- [Brief]: Everything in the data below is left aside except the lines from the one containing "change in average atomic volume: 1.326 %" through the one containing "Calculated properties"; repeat those exactly.
══════════
compound & space group & system & functional & remark & volume [Å³/atom] & lab value \\
\hline
KLi$_{2}$AcAs$_{2}$ & C2/m & - & r²SCAN & - & 26.0 & - \\
Na3LuBr6 & R3 & - & PBEsol+D3 & - & 28.7 & - \\
TiV$_{2}$SiC$_{4}$ & P3m1 & - & PET-OMAD-S (machine-learned potential) & - & 11.4 & - \\
Bi4SeS3Te2 & Pm & - & rVV10 & - & 30.3 & - \\
Sr$_{2}$Zr$_{3}$O$_{8}$ & C2/m & - & GGA-PBEsol & - & 15.1 & - \\
ordered MnAl$_{0.5}$In$_{1.5}$ & Fmmm & - & PET-OMat-S (machine-learned potential) & - & 19.7 & - \\
Bi$_{2}$SbS & R$\bar{3}$m & - & MS-B86bl & - & 28.4 & - \\
Sc$_{3}$AgAl$_{3}$Ge$_{2}$ & P$\bar{6}$2m & - & AM05 & - & 17.6 & - \\
IrGaS & Pmn2$_{1}$ & - & PET-OMat-S (machine-learned potential) & - & 16.7 & - \\
silver astatide & F$\bar{4}$3m & - & LDA+SOC & - & 35.3 & - \\
Cu$_{2}$Co$_{2}$PtNi & P4/mmm & biaxial ε$_{∥}$ = -1%, (001) plane & r²SCAN & - & 11.8 & - \\
BaMgZnGa$_{2}$ & I$\bar{4}$m2 & -1% axial strain in the [110] direction & PBEsol+D3(BJ) & - & 21.8 & - \\
GaAl$_{5}$N$_{5}$As & R3 & - & r²SCAN & - & 12.2 & - \\
SrNiO3 & P63mc & - & GGA-PBEsol & - & 11.8 & - \\
γ-InSe & R3m & - & rVV10 & - & 30.8 & - \\
Pb$_{4}$GeS$_{4}$Se & R3m & - & LDA & - & 23.8 & - \\
Li$_{2}$BaTiO$_{4}$ & I$\bar{4}$2m & - & r²SCAN+SOC & - & 13.3 & - \\
CoAlRuCu & I4/mmm & - & GGA-PBEsol & - & 12.2 & - \\
Sc$_{3}$Ru$_{2}$Ni & Cmmm & - & GGA-PBEsol & - & 15.6 & - \\
ordered Mg$_{0.8}$Zn$_{0.2}$O & I4/mmm & pressurized to 9 GPa & rigid-ion Morse (force field) & - & 9.0 & - \\
InGa$_{5}$P$_{3}$Bi$_{3}$ & P3m1 & - & r²SCAN & - & 26.7 & - \\
hcp gold & P6$_{3}$/mmc & +1% axial strain in the [11$\bar{2}$0] direction & LDA & - & 16.7 & unstrained Au (P63/mmc): volume 17.77 Å³/atom (diffraction) \\
copper gallium disulfide & P6$_{3}$/mmc & - & r²SCAN & - & 19.2 & CuGaS2 (I-42d): volume 18.72 Å³/atom (diffraction) \\
YRu$_{2}$GeSi & Fmm2 & - & r²SCAN & - & 17.1 & - \\
Ta$_{2}$Cu & I4/mcm & - & optB86b-vdW & - & 15.9 & - \\
ordered Cs$_{0.6}$Li$_{0.4}$I & Imm2 & - & r²SCAN & - & 42.7 & - \\
Sc2HfAu & P4/mmm & - & GGA-PBEsol & - & 20.5 & - \\
V$_{4}$NiZn & P4/mmm & - & SevenNet-l3i5 (machine-learned potential) & - & 13.3 & - \\
ZrZn$_{5}$ & P2/m & - & r²SCAN & - & 15.6 & - \\
InGa2P3 & I-4m2 & +2.4% biaxial strain in the (001) plane & PBEsol+D3 & - & 22.2 & - \\
W$_{2}$TaVC$_{4}$ & R$\bar{3}$m & - & r²SCAN & - & 10.2 & - \\
SeICl & P1 & - & LDA & doubtful: it relaxed to a cell whose proportions differ from the given one's by over 8% & 33.7 & - \\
tetragonal NaGaGeO4 (I-4)
functional: DFT (r2SCAN)
unit-cell edge length a: 5.099 angstrom
unit cell dimension c: 7.661 angstrom

Cu7Zn2, (10-10)-cut slab, slab thickness of about 12 Å
functional: DFT-PBEsol
unit-cell edge length a: 2.555 angstrom
lattice parameter b: 6.930 angstrom
mean nearest-neighbour distance: 2.444 angstrom
distance between the outermost atomic planes: 10.33 angstrom

stannite Cu2CdGeTe4, Sn substituting for Cd, on 1 of 5 sublattice sites
functional: hybrid DFT (HSE06)
unit-cell edge length a: 6.256 angstrom
unit cell dimension c: 11.97 angstrom
mean dopant–neighbour distance over the 4 closest atoms: 3.048 angstrom
change in average atomic volume: 1.326 %

tetragonal YTiNbIr2 (I-4m2), Au substituting for Ir, on 1 of 10 sublattice sites
functional: DFT (r2SCAN)
unit-cell edge length a: 4.359 angstrom
unit cell dimension c: 10.54 angstrom
mean dopant–neighbour distance over the 5 closest atoms: 2.653 angstrom
change in average atomic volume: 0.926 %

Calculated properties

When PtCs₂Br₃Cl (Amm2) is calculated with r²SCAN+SOC, the r2SCAN band gap with spin-orbit coupling is 1.74 eV. When Y₂SiAs (Cmcm) is calculated with r²SCAN, the average QTAIM atomic volume of Y is 16.2 Å3, the average QTAIM atomic volume of Si is 27.9 Å3 and the average QTAIM atomic volume of As is 33.4 Å3. We ran r²SCAN on CuVO3F (P-1) and found that its conduction-band effective mass is 3.20 mₑ. We ran r²SCAN on Fe2VAl (Fm-3m) and found that its number of electrons in occupied 3d states per Fe atom is 7.0, its mean energy of the filled iron 3d states measured from the valence band edge is -1.85 eV, its number of electrons in occupied 3d states per V atom is 3.9, its mean energy of the filled vanadium 3d states measured from the valence band edge is -2.55 eV, its number of electrons in occupied 3p states per Al atom is 2.6 and its mean energy of the filled aluminum 3p states measured from the valence band edge is -3.53 eV. When LaPSe (Pnma) is calculated with r²SCAN+rVV10, the average QTAIM atomic volume of La is 20.9 Å3, the average QTAIM atomic volume of P is 23.6 Å3 and the average QTAIM atomic volume of Se is 29.8 Å3. When Nb₇Ta₃ (C2/m) is calculated with r²SCAN, the density of states at the Fermi energy is 1.33 per eV per atom. We ran r²SCAN on Rh₄Sc₃Y (R3̄m) and found that its real part of the dielectric function at 633 nm is -5.1 and its imaginary part of the dielectric function at 633 nm is 12. We ran r²SCAN on AlNiPt₂ (P4/mmm) and found that its density of states at the Fermi energy is 0.42 per eV per atom.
══════════
- [Solution to this task]:
change in average atomic volume: 1.326 %

tetragonal YTiNbIr2 (I-4m2), Au substituting for Ir, on 1 of 10 sublattice sites
functional: DFT (r2SCAN)
unit-cell edge length a: 4.359 angstrom
unit cell dimension c: 10.54 angstrom
mean dopant–neighbour distance over the 5 closest atoms: 2.653 angstrom
change in average atomic volume: 0.926 %

Calculated properties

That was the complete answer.